In school, our literature book had a short story called "The Red-Headed League," which introduced me to Sherlock Holmes, and I went on to read all the Holmes adventures.
I was a Dell comics fan, and bought many titles, including Tarzan, The Lone Ranger, and most of the Disneys. Learned a lot of science and economics from Donald Duck stories.
Read Superman, Superboy and Action Comics and, sometimes, Batman.
Went to Tarzan movies whenever they came out.
Didn't know much about Tarzan books until I found that the library had two, one of which was "Tarzan and the Jewels of Opar." I tried reading it, but it confused me since it didn't seem to be much like the movie Tarzans. Didn't understand the stuff about following spoors, etc. Didn't finish the book.

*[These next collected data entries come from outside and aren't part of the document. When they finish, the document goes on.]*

Relaxed structures from a DFT study of As on Al's site in InAl7N8 (Cm)

They can include metastable forms and reference structures, such as a clean host or a free molecule. Learned potentials proposed many of the starting structures, and made any amorphous part.

A periodic cell (Al27AsIn4N32, charge -3, net moment 1 μB), relaxed in HSE06:
64
Lattice="-5.0701 6.3149 5.4776 5.0701 6.3149 -5.4776 -5.1002 6.3149 -5.4806" pbc="T T T"
Al -0.065 11.07 -8.156
N -0.717 9.451 -7.429
As -2.887 12.04 -7.449
Al -2.608 9.406 -7.327
Al -2.63 15.778 -7.3
In -5.11 6.327 -5.46
N -3.01 6.311 -5.461
N 1.928 6.296 -5.456
N -3.169 9.463 -5.459
In 0.021 9.489 -5.475
N 2.117 9.505 -5.465
Al -0.022 6.315 -5.437
Al -5.116 9.485 -5.424
Al -5.105 15.771 -5.434
N -3.161 15.796 -5.437
N -3.016 12.692 -5.107
Al -2.542 7.898 -4.552
N -0.682 7.791 -4.516
Al 2.518 7.909 -4.484
N -5.721 10.956 -4.455
Al -2.538 11.07 -4.501
N -5.721 14.304 -4.464
N -5.745 17.249 -4.464
N -5.764 8.01 -4.442
N -0.644 11.158 -4.436
Al -2.522 14.257 -4.439
N 1.659 4.145 -3.134
N 1.744 8.153 -2.853
N -3.162 8.004 -2.809
N -3.189 4.648 -2.748
Al -0.076 4.779 -2.703
Al -5.064 7.939 -2.703
Al -0.072 7.875 -2.732
Al -5.078 11.029 -2.717
N -3.174 11.021 -2.672
Al 0.016 11.067 -2.699
Al -5.073 14.22 -2.728
N -3.175 14.262 -2.628
N -0.934 6.358 -1.974
N -5.796 9.482 -1.924
Al -2.474 9.458 -1.875
N -0.703 12.639 -1.945
N -0.608 3.149 -1.76
Al -2.5 3.183 -1.794
Al -2.894 6.338 -1.804
N -0.585 9.505 -1.796
Al -7.564 12.599 -1.795
N -5.642 12.623 -1.807
Al -2.597 12.635 -1.837
N -5.016 6.367 -1.74
In 0.059 6.306 -0.115
N -2.929 9.373 -0.101
In -5.022 9.504 0.033
Al -5.043 6.34 0.106
N -3.096 6.303 0.162
Al -2.511 10.959 0.85
Al -2.495 4.736 1.003
Al -2.492 7.879 0.987
Al -7.635 11.054 0.965
N -5.782 11.188 0.985
N -5.696 7.834 1.06
N -3.146 4.774 2.81
N -3.139 7.781 2.811
Al -5.044 7.907 2.794

A periodic cell (Al27AsIn4N32, charge +2), relaxed in DD-RSH-CAM:
64
Lattice="-5.0701 6.3149 5.4776 5.0701 6.3149 -5.4776 -5.1002 6.3149 -5.4806" pbc="T T T"
Al -0.026 10.985 -8.234
N -0.735 9.471 -7.433
Al -2.604 9.434 -7.273
As -2.519 12.631 -7.3
N -0.691 12.63 -7.302
Al -2.604 15.827 -7.274
N -2.99 12.63 -5.561
N -2.972 6.316 -5.478
N 1.916 6.315 -5.456
N -3.168 9.47 -5.451
In -0.001 9.468 -5.481
N 2.103 9.459 -5.461
N -3.168 15.791 -5.451
Al -0.046 6.316 -5.446
Al -5.125 9.472 -5.446
Al -0.018 12.63 -5.382
Al -5.125 15.788 -5.446
Al 2.56 7.878 -4.577
N -0.662 7.786 -4.461
Al -2.545 7.88 -4.523
N -5.754 7.996 -4.476
N -5.752 10.936 -4.467
Al -2.54 11.01 -4.516
N -0.679 11.158 -4.474
N -5.752 14.324 -4.467
Al -2.54 14.25 -4.516
N -5.754 17.265 -4.476
Al -5.096 7.96 -2.756
N -3.201 4.726 -2.708
Al -0.077 4.763 -2.716
N 1.925 4.835 -2.664
N 1.924 7.797 -2.664
N -3.202 7.905 -2.707
Al -0.077 7.869 -2.716
Al -5.106 11.04 -2.724
N -3.187 11.037 -2.731
Al -0.026 11.069 -2.723
Al -5.106 14.22 -2.724
N -3.187 14.223 -2.73
N -5.806 9.474 -1.956
N -0.716 12.63 -1.962
N -0.728 6.316 -1.948
Al -2.506 3.156 -1.822
N -0.577 3.167 -1.821
Al -2.617 6.315 -1.823
Al -2.506 9.475 -1.821
N -0.578 9.464 -1.82
Al -7.586 12.63 -1.832
N -5.669 12.63 -1.821
Al -2.603 12.63 -1.84
N -3.164 6.316 0.026
In -0.059 6.316 0.008
In -5.071 9.478 -0.004
N -2.967 9.486 0.017
In -10.142 12.63 -0.022
Al -2.51 11.068 0.901
Al -2.534 4.722 0.958
N -5.75 7.788 1.003
Al -2.535 7.908 0.959
Al -7.615 11.065 0.954
N -5.731 11.161 1.017
N -3.177 4.738 2.761
Al -5.096 7.877 2.754
N -3.177 7.894 2.762

A periodic cell (Al27AsIn4N32, charge +1, net moment 1 μB), relaxed in DD-RSH-CAM:
64
Lattice="-5.0701 6.3149 5.4776 5.0701 6.3149 -5.4776 -5.1002 6.3149 -5.4806" pbc="T T T"
Al -0.008 10.996 -8.204
N -0.737 9.467 -7.426
As -2.476 12.63 -7.38
Al -2.623 9.413 -7.287
Al -2.625 15.851 -7.288
N -0.518 12.629 -7.237
N -2.963 12.631 -5.58
In -5.097 6.316 -5.477
N -2.991 6.316 -5.47
In -0.003 9.474 -5.474
N 2.101 9.476 -5.475
Al -0.049 6.316 -5.432
N 1.912 6.317 -5.437
Al -5.131 9.465 -5.435
N -3.173 9.464 -5.449
Al -5.131 15.798 -5.436
N -3.173 15.797 -5.45
N -0.682 7.79 -4.469
Al -2.555 7.883 -4.521
Al 2.535 7.909 -4.538
N -5.743 10.944 -4.469
Al -2.536 11.024 -4.531
N -0.671 11.162 -4.46
Al -2.535 14.238 -4.531
N -5.742 14.318 -4.469
N -5.762 7.997 -4.448
N -5.761 17.265 -4.448
N 1.835 4.647 -2.717
N -3.182 4.718 -2.709
Al -0.087 4.729 -2.719
Al -5.079 7.95 -2.726
N -3.183 7.914 -2.707
Al -0.088 7.905 -2.721
N 1.83 7.991 -2.721
Al -5.11 11.041 -2.722
N -3.194 11.047 -2.737
Al -0.029 11.074 -2.71
Al -5.109 14.221 -2.722
N -3.193 14.214 -2.737
N -0.718 6.317 -1.963
N -5.809 9.479 -1.949
N -0.725 12.631 -1.945
Al -2.513 3.146 -1.826
N -0.605 3.143 -1.8
Al -2.615 6.316 -1.819
Al -2.515 9.487 -1.824
N -0.607 9.489 -1.8
Al -7.592 12.631 -1.823
N -5.669 12.631 -1.811
Al -2.61 12.631 -1.827
N -3.126 6.316 0.043
In -0.025 6.316 -0.014
In -5.075 9.474 0.002
N -2.97 9.472 0.005
Al -5.053 6.315 0.104
Al -2.534 11.039 0.939
Al -2.526 4.729 0.963
N -5.74 7.784 1.017
Al -2.525 7.903 0.964
Al -7.624 11.063 0.955
N -5.751 11.158 1.01
N -3.18 4.772 2.765
Al -5.098 7.873 2.767
N -3.179 7.861 2.766

A periodic cell (Al27AsIn4N32), relaxed in DD-RSH-CAM:
64
Lattice="-5.0701 6.3149 5.4776 5.0701 6.3149 -5.4776 -5.1002 6.3149 -5.4806" pbc="T T T"
Al 0.074 11.03 -8.203
N -0.745 9.504 -7.448
As -2.557 12.63 -7.416
Al -2.64 9.479 -7.306
Al -2.64 15.782 -7.306
N -3.079 12.63 -5.571
In -5.1 6.316 -5.476
Al -0.042 6.315 -5.464
N 1.916 6.315 -5.462
N -3.173 9.486 -5.479
In -0.007 9.499 -5.498
N 2.101 9.468 -5.471
N -3.174 15.773 -5.479
Al -5.125 9.452 -5.438
Al -5.125 15.809 -5.438
Al -2.532 7.908 -4.564
Al -2.558 11.053 -4.555
Al -2.557 14.207 -4.555
N -0.668 7.794 -4.522
Al 2.525 7.89 -4.541
N -5.725 10.918 -4.468
N -0.676 11.182 -4.48
N -5.725 14.342 -4.468
N -5.766 7.986 -4.438
N -5.766 17.274 -4.438
N -3.096 4.606 -2.786
N -3.096 8.024 -2.786
Al -0.181 4.757 -2.734
N 1.741 4.752 -2.729
Al -4.996 7.916 -2.725
Al -0.181 7.874 -2.734
N 1.741 7.879 -2.728
Al -5.104 11.023 -2.73
N -3.189 11.062 -2.738
Al -0.025 11.075 -2.729
Al -5.104 14.237 -2.73
N -3.189 14.198 -2.738
N -0.852 6.315 -1.98
N -5.815 9.441 -1.97
N -0.712 12.63 -1.953
Al -2.491 3.118 -1.837
N -0.592 3.127 -1.807
N -4.869 6.315 -1.769
Al -2.857 6.315 -1.823
Al -2.491 9.512 -1.837
N -0.592 9.504 -1.807
Al -7.597 12.63 -1.834
N -5.677 12.63 -1.838
Al -2.602 12.63 -1.842
In -0.128 6.315 -0.046
In -5.077 9.446 -0.02
N -2.969 9.477 0.007
N -8.064 12.63 -0.005
Al -4.956 6.315 0.081
N -3.028 6.315 0.167
Al -7.602 11.038 0.913
Al -2.545 11.055 0.937
Al -2.494 4.713 0.983
N -5.746 7.763 0.999
Al -2.494 7.917 0.983
N -5.738 11.151 0.956
Al -5.095 7.871 2.749
N -3.176 4.734 2.772
N -3.175 7.896 2.772

A periodic cell (Al27AsIn4N32, charge -1, net moment 1 μB), relaxed in DD-RSH-CAM:
64
Lattice="-5.0701 6.3149 5.4776 5.0701 6.3149 -5.4776 -5.1002 6.3149 -5.4806" pbc="T T T"
Al 0.064 11.034 -8.214
As -2.504 12.63 -7.729
N -0.75 9.511 -7.452
Al -2.647 9.49 -7.311
Al -2.647 15.77 -7.311
Al -0.044 6.315 -5.47
In 5.06 6.315 -5.475
N -3.169 9.494 -5.472
In -0.001 9.492 -5.5
N 2.107 9.486 -5.475
N -3.169 15.767 -5.472
Al -5.115 9.482 -5.444
Al -5.115 15.778 -5.444
N -3.069 12.63 -5.248
Al -2.545 7.908 -4.569
Al 2.541 7.891 -4.558
N -0.687 7.789 -4.529
N -5.742 8.013 -4.466
N -5.741 10.93 -4.465
Al -2.554 11.065 -4.497
N -0.658 11.159 -4.456
Al -2.554 14.195 -4.497
N -5.741 14.33 -4.466
N -5.742 17.247 -4.466
N -3.105 4.629 -2.78
N 1.725 4.675 -2.82
N -3.105 8.002 -2.78
N 1.725 7.955 -2.82
Al -0.169 4.754 -2.746
Al -5.006 7.911 -2.736
Al -0.169 7.876 -2.747
Al -5.105 11.02 -2.732
N -3.195 11.021 -2.678
Al -0.017 11.069 -2.717
Al -5.105 14.24 -2.732
N -3.195 14.239 -2.678
N -0.825 6.315 -1.967
N -5.82 9.434 -1.975
N -0.721 12.63 -1.957
Al -2.491 3.14 -1.819
N -0.593 3.138 -1.807
N -4.941 6.315 -1.765
Al -2.846 6.315 -1.81
Al -2.492 9.491 -1.819
N -0.593 9.492 -1.807
Al -7.597 12.63 -1.83
N -5.68 12.63 -1.838
Al -2.618 12.63 -1.849
In -0.015 6.315 -0.044
In -5.072 9.453 -0.022
N -2.963 9.46 0.002
N -8.075 12.63 -0.006
N -3.165 12.63 -0.006
Al -5.006 6.315 0.086
N -3.061 6.315 0.154
Al -7.616 11.037 0.909
Al -2.529 11.054 0.92
N -5.757 11.156 0.949
Al -2.5 4.726 0.982
N -5.728 7.786 1.022
Al -2.5 7.905 0.982
N -3.171 4.743 2.785
Al -5.088 7.876 2.76
N -3.172 7.887 2.785

A periodic cell (Al27AsIn4N32, charge -2), relaxed in DD-RSH-CAM:
64
Lattice="-5.0701 6.3149 5.4776 5.0701 6.3149 -5.4776 -5.1002 6.3149 -5.4806" pbc="T T T"
Al 0.013 11.016 -8.198
Al -2.675 9.45 -7.363
N -0.753 9.475 -7.448
Al -2.588 15.717 -7.279
As -2.328 13.107 -7.143
Al -0.053 6.299 -5.461
In 5.028 6.31 -5.456
N -3.191 9.476 -5.481
In -0.021 9.483 -5.498
N 2.084 9.471 -5.474
N -3.212 15.797 -5.453
Al -5.146 9.448 -5.427
N -3.1 12.648 -5.381
Al -2.568 7.896 -4.579
Al -2.567 11.057 -4.552
Al -2.539 14.224 -4.554
N -0.715 7.779 -4.542
Al 2.479 7.884 -4.519
N -5.742 10.922 -4.465
N -0.672 11.173 -4.469
N -5.743 14.318 -4.473
N -5.796 7.986 -4.406
N -5.783 17.25 -4.446
N 1.633 4.329 -2.969
N -3.139 4.604 -2.773
Al -0.112 4.685 -2.775
Al -0.166 7.868 -2.766
N -3.122 7.984 -2.795
N 1.673 8.053 -2.829
Al -5.028 7.934 -2.681
Al -0.007 11.05 -2.715
Al -5.083 11.055 -2.737
N -3.179 11.055 -2.738
Al -5.106 14.229 -2.736
N -3.195 14.208 -2.716
N -0.825 6.28 -2.013
N -5.746 9.519 -1.965
N -0.716 12.614 -1.95
Al -2.505 9.487 -1.863
Al -2.515 3.116 -1.824
N -0.642 3.091 -1.763
N -4.921 6.29 -1.756
Al -2.844 6.288 -1.832
N -0.62 9.489 -1.816
Al -7.597 12.588 -1.819
N -5.672 12.635 -1.832
Al -2.605 12.627 -1.84
In -0.1 6.297 -0.075
N -2.949 9.417 -0.065
In -5.052 9.462 0.009
Al -0.048 9.477 0.034
N -8.106 12.624 0.001
N -3.169 12.611 0.013
Al -4.959 6.32 0.104
N -3.037 6.291 0.149
Al -7.649 11.038 0.923
N -5.808 11.157 0.936
Al -2.51 4.697 1.005
N -5.715 7.775 1.041
Al -2.514 7.9 0.987
Al -2.58 10.989 0.968
N -3.163 4.723 2.798
N -3.162 7.79 2.79
Al -5.069 7.873 2.78

A periodic cell (Al27AsIn4N32, charge -3, net moment 1 μB), relaxed in DD-RSH-CAM:
64
Lattice="-5.0701 6.3149 5.4776 5.0701 6.3149 -5.4776 -5.1002 6.3149 -5.4806" pbc="T T T"
In -0.044 12.641 -10.937
Al -0.054 11.068 -8.158
N -0.716 9.452 -7.432
As -2.892 12.038 -7.444
Al -2.607 9.404 -7.329
Al -2.632 15.781 -7.306
N -3.009 6.312 -5.461
N 1.927 6.296 -5.455
N -3.167 9.462 -5.459
In 0.018 9.488 -5.474
N 2.118 9.509 -5.47
Al -0.026 6.315 -5.437
Al -5.117 9.485 -5.425
Al -5.106 15.771 -5.433
N -3.16 15.793 -5.439
N -3.025 12.689 -5.089
N -0.685 7.788 -4.516
Al -2.543 7.897 -4.55
Al 2.519 7.917 -4.486
N -5.723 10.952 -4.454
Al -2.536 11.074 -4.494
N -5.722 14.307 -4.462
N -5.746 17.247 -4.461
N -5.763 8.012 -4.441
N -0.642 11.161 -4.435
Al -2.522 14.25 -4.436
N 1.663 4.162 -3.125
N 1.735 8.169 -2.866
N -3.181 4.646 -2.752
N -3.16 8.007 -2.807
Al -0.081 4.776 -2.707
Al -5.059 7.936 -2.703
Al -0.075 7.878 -2.735
Al -5.08 11.027 -2.718
N -3.175 11.019 -2.668
Al 0.014 11.067 -2.699
Al -5.073 14.222 -2.729
N -3.175 14.261 -2.626
N -0.931 6.358 -1.977
N -5.797 9.479 -1.928
Al -2.477 9.458 -1.868
N -0.705 12.637 -1.946
N -0.607 3.146 -1.763
Al -2.498 3.181 -1.795
Al -2.89 6.337 -1.808
N -0.589 9.506 -1.795
Al -7.568 12.603 -1.796
N -5.646 12.623 -1.809
Al -2.598 12.635 -1.835
N -4.999 6.364 -1.742
In 0.055 6.305 -0.111
N -2.93 9.376 -0.096
In -5.028 9.5 0.03
Al -5.035 6.338 0.103
N -3.09 6.304 0.162
Al -2.511 10.957 0.852
Al -2.494 4.736 1.002
Al -2.49 7.88 0.986
Al -7.632 11.053 0.961
N -5.781 11.187 0.984
N -5.695 7.827 1.06
N -3.147 4.778 2.81
N -3.14 7.784 2.81
Al -5.047 7.902 2.793

A periodic cell (Al27AsIn4N32, charge -4), relaxed in DD-RSH-CAM:
64
Lattice="-5.0701 6.3149 5.4776 5.0701 6.3149 -5.4776 -5.1002 6.3149 -5.4806" pbc="T T T"
Al -0.107 11.068 -8.142
As -2.842 11.882 -7.545
N -0.701 9.42 -7.425
Al -2.614 9.451 -7.305
Al -2.631 15.808 -7.305
N -3.021 6.306 -5.45
In 5.045 6.327 -5.452
In 0.026 9.482 -5.466
N 2.124 9.514 -5.469
Al -0.025 6.316 -5.433
N -3.183 9.42 -5.419
Al -5.12 9.48 -5.412
Al -5.114 15.766 -5.438
N -3.164 15.805 -5.434
N -3.008 12.716 -5.091
N -0.693 7.784 -4.514
Al -2.55 7.882 -4.535
Al 2.507 7.909 -4.458
N -5.721 10.959 -4.453
Al -2.54 11.077 -4.549
N -5.716 14.296 -4.467
N -5.742 17.237 -4.469
N -5.773 8.009 -4.427
N -0.64 11.159 -4.436
Al -2.514 14.267 -4.435
N 1.589 4.001 -3.234
N 1.703 8.28 -2.892
N -3.165 7.988 -2.793
N -3.196 4.657 -2.738
Al -0.058 4.776 -2.712
Al -5.069 7.935 -2.688
Al -0.058 7.891 -2.738
Al -5.073 11.027 -2.719
N -3.171 11.021 -2.691
Al 0.022 11.069 -2.7
Al -5.066 14.212 -2.732
N -3.168 14.27 -2.626
N -0.915 6.362 -1.974
N -5.789 9.488 -1.914
Al -2.474 9.461 -1.888
Al -2.594 12.636 -1.853
N -0.699 12.646 -1.949
Al -2.501 3.188 -1.788
Al -2.887 6.338 -1.792
N -0.595 9.517 -1.798
Al -7.56 12.611 -1.78
N -5.638 12.616 -1.804
N -0.614 3.149 -1.748
N -5.03 6.367 -1.728
In 0.096 6.302 -0.129
N -2.907 9.371 -0.127
N -3.149 12.618 0.002
Al -5.047 6.346 0.111
In -4.996 9.519 0.054
N -3.097 6.312 0.168
Al -2.517 10.973 0.869
Al -2.494 4.742 1.008
Al -2.488 7.896 0.999
Al -7.646 11.056 0.973
N -5.801 11.198 0.985
N -5.686 7.843 1.069
N -3.14 4.809 2.817
N -3.125 7.776 2.834
Al -5.022 7.924 2.799

A periodic cell (As24HSe35, net moment 1 μB), relaxed in DD-RSH-CAM:
60
Lattice="0 9.9959 0 0.1042 0 12.0943 12.9675 0 0.0064" pbc="T T T"
As 3.795 6.738 0.155
As 8.134 6.744 0.154
As 12.449 6.712 0.182
Se 0.13 8.769 1.191
Se 4.411 8.784 1.191
Se 8.751 8.803 1.157
Se 1.896 2.03 1.489
Se 6.257 2.045 1.486
Se 10.566 2.115 1.518
Se 6.587 5.943 1.843
Se 2.273 5.912 1.86
Se 10.892 5.935 1.868
As 5.998 8.042 2.844
As 10.292 8.044 2.837
As 1.685 8.01 2.86
As 4.849 3.024 3.202
As 0.532 3.06 3.209
As 9.207 3.158 3.247
Se 4.265 0.923 4.202
Se 8.641 1.036 4.206
Se 12.858 0.978 4.212
Se 8.893 7.03 4.525
Se 0.297 7.001 4.582
Se 4.626 7.035 4.573
Se 2.107 3.788 4.873
Se 6.385 3.811 4.875
Se 10.759 3.904 4.947
As 2.741 1.739 5.9
As 7.09 1.784 5.904
As 11.383 1.832 5.936
As 10.299 8.216 6.106
As 1.652 8.183 6.218
As 5.999 8.229 6.19
H 10.663 6.965 6.915
Se 6.673 6.191 7.211
Se 2.338 6.153 7.251
Se 4.13 2.91 7.524
Se 8.445 2.98 7.536
Se 12.798 2.984 7.544
Se 0.077 8.934 7.898
Se 4.486 9.027 7.904
Se 8.862 9.034 7.852
As 3.904 6.924 8.903
As 12.514 6.856 8.935
As 8.245 6.951 8.858
As 2.757 1.916 9.257
As 7.088 1.952 9.262
As 11.408 1.972 9.252
Se 2.172 4.018 10.25
Se 6.473 4.042 10.253
Se 10.824 4.068 10.256
Se 2.521 7.912 10.626
Se 6.865 7.896 10.598
Se 11.194 7.887 10.635
Se 4.327 1.166 10.921
Se 8.661 1.207 10.926
Se 12.946 1.178 10.925
As 0.64 3.215 11.949
As 4.964 3.21 11.957
As 9.296 3.258 11.956

A periodic cell (As24HSe35, charge -1), relaxed in DD-RSH-CAM:
60
Lattice="0 9.9959 0 0.1042 0 12.0943 12.9675 0 0.0064" pbc="T T T"
As 3.796 6.792 0.136
As 8.06 6.758 0.128
As 12.399 6.769 0.09
Se 0.077 8.788 1.182
Se 4.482 8.769 1.247
Se 8.688 8.768 1.197
Se 6.23 2.027 1.498
Se 1.887 2.07 1.498
Se 10.551 2.105 1.533
Se 6.494 5.836 1.731
Se 10.858 5.902 1.736
Se 2.255 5.935 1.814
As 1.673 8.032 2.809
As 6.117 7.898 2.871
As 10.131 7.877 2.954
As 4.85 3.024 3.226
As 0.526 3.101 3.221
As 9.171 3.15 3.26
Se 4.229 0.927 4.209
Se 8.663 0.999 4.217
Se 12.884 1.006 4.214
Se 8.679 6.794 4.402
Se 4.663 6.976 4.587
Se 0.329 7.08 4.577
Se 2.107 3.824 4.885
Se 6.41 3.765 4.899

Si 5.766 19.216 11.126
Si 13.452 19.217 11.126
Si 5.765 23.051 11.1
Si 13.453 23.051 11.1
Si 5.765 26.919 11.14
Si 13.453 26.919 11.14
Si 1.922 26.994 11.052
Si 9.609 26.994 11.052
Si 1.922 3.843 11.153
Si 5.766 3.843 11.151
Si 9.609 3.843 11.154
Si 13.453 3.843 11.15
Si 1.922 13.383 12.334
Si 9.606 13.371 12.345
Si 1.922 17.287 12.269
Si 9.608 17.28 12.272
Si 9.609 21.149 12.268
Si 1.922 21.15 12.268
Si 1.922 25.054 12.334
Si 9.609 25.054 12.333
Si 1.922 1.831 12.416
Si 5.766 1.825 12.411
Si 9.609 1.831 12.416
Si 13.453 1.825 12.411
Si 1.922 5.856 12.416
Si 5.766 5.861 12.411
Si 9.609 5.855 12.417
Si 13.454 5.86 12.41
Si 1.922 9.487 12.4
Si 5.765 9.501 12.406
Si 9.609 9.488 12.406
Si 13.455 9.5 12.406
Si 1.922 28.949 12.399
Si 5.766 28.934 12.407
Si 9.609 28.949 12.399
Si 13.453 28.934 12.408
Si 5.758 13.477 12.495
Si 13.463 13.477 12.495
Si 5.766 17.292 12.525
Si 13.453 17.292 12.525
Si 5.765 21.142 12.522
Si 13.453 21.142 12.522
Si 5.765 24.956 12.496
Si 13.453 24.956 12.496
Si -0.001 1.21 13.629
Si 3.845 1.21 13.629
Si 7.687 1.21 13.629
Si 11.532 1.21 13.628
Si 0 6.476 13.628
Si 3.845 6.477 13.629
Si 7.686 6.477 13.629
Si 11.533 6.474 13.628
Si 0.001 8.888 13.624
Si 3.844 8.888 13.624
Si 7.684 8.89 13.626
Si 11.535 8.886 13.623
Si 0.001 29.548 13.624
Si 3.843 29.548 13.624
Si 7.688 29.548 13.624
Si 11.531 29.548 13.624
Si 7.749 13.527 13.737
Si 11.467 13.538 13.729
Si 0.075 13.479 13.773
Si 3.77 13.479 13.772
Si 0.111 17.297 13.763
Si 3.732 17.297 13.763
Si 7.798 17.3 13.765
Si 11.419 17.301 13.764
Si 0.111 21.139 13.761
Si 3.733 21.139 13.761
Si 7.798 21.143 13.761
Si 11.42 21.142 13.76
Si 0.071 24.957 13.769
Si 3.773 24.957 13.768
Si 7.758 24.959 13.768
Si 11.46 24.959 13.768
H 0.092 12.261 14.642
H 3.751 12.261 14.643
H 0.087 26.174 14.64
H 3.756 26.174 14.64
H 7.775 26.178 14.637
H 11.443 26.177 14.638
H 3.847 1.738 15.025
H 7.684 1.738 15.025
H 11.534 1.738 15.025
H 15.371 1.738 15.025
H 3.847 5.948 15.025
H 7.682 5.949 15.026
H 11.537 5.948 15.025
H 15.371 5.948 15.025
H 0.007 9.418 15.019
H 3.838 9.418 15.019
H 7.682 9.417 15.022
H 11.542 9.407 15.021
Si 0.716 15.388 14.999
Si 3.127 15.388 14.998
Si 8.402 15.386 15.005
Si 10.81 15.389 15.008
Si 0.718 19.219 14.98
Si 3.125 19.219 14.98
Si 8.405 19.224 14.98
Si 10.811 19.224 14.981
Si 0.716 23.05 14.996
Si 3.127 23.049 14.996
Si 8.404 23.053 14.996
Si 10.814 23.052 14.996
H 0.008 29.018 15.019
H 3.836 29.018 15.019
H 7.695 29.018 15.019
H 11.523 29.018 15.019
H 9.614 11.405 15.292
H 0.179 15.406 16.391
H 3.664 15.406 16.391
H 7.86 15.413 16.395
H 11.358 15.412 16.395
H 0.181 19.219 16.373
H 3.662 19.219 16.373
H 7.868 19.224 16.373
H 11.349 19.223 16.374
H 0.18 23.031 16.389
H 3.663 23.031 16.389
H 7.867 23.033 16.389
H 11.351 23.032 16.389
Ge 9.926 11.675 16.758
H 11.42 11.521 17.003
H 9.503 13.098 17.097
H 9.153 10.693 17.627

Learned about Mad with issue No. 40. Went Mad, and bought a lot of the imitations, too.
Got into reading Tarzan finally when all the Ace and Ballantine paperbacks started coming out. At that time, other publishers were jumping on the bandwagon by bringing out a lot of Wells and Verne paperbacks, so I started building my own library about then, rather than depending on the one in the middle of the city park.
Never really read any of the outer space science fiction. A friend was reading "Stranger in a Strange Land" once and was reading aloud to me a "neat part" about the Martian's body falling apart as people pelted him with rocks or something. Checked it out and started reading it. Lost interest. I thought Heinlein's concept of a certified "witness," however, was interesting.
Once I started building my own book collection, I pretty much gave up on libraries. If I want to read a book, I buy it. It's more convenient; you don't have to worry about taking it back, getting your name on a waiting list, finding a parking spot, all that stuff. Only problem with this: I have too many books and it just about kills me to get rid of ANY of them, although, of necessity, I DO now and then.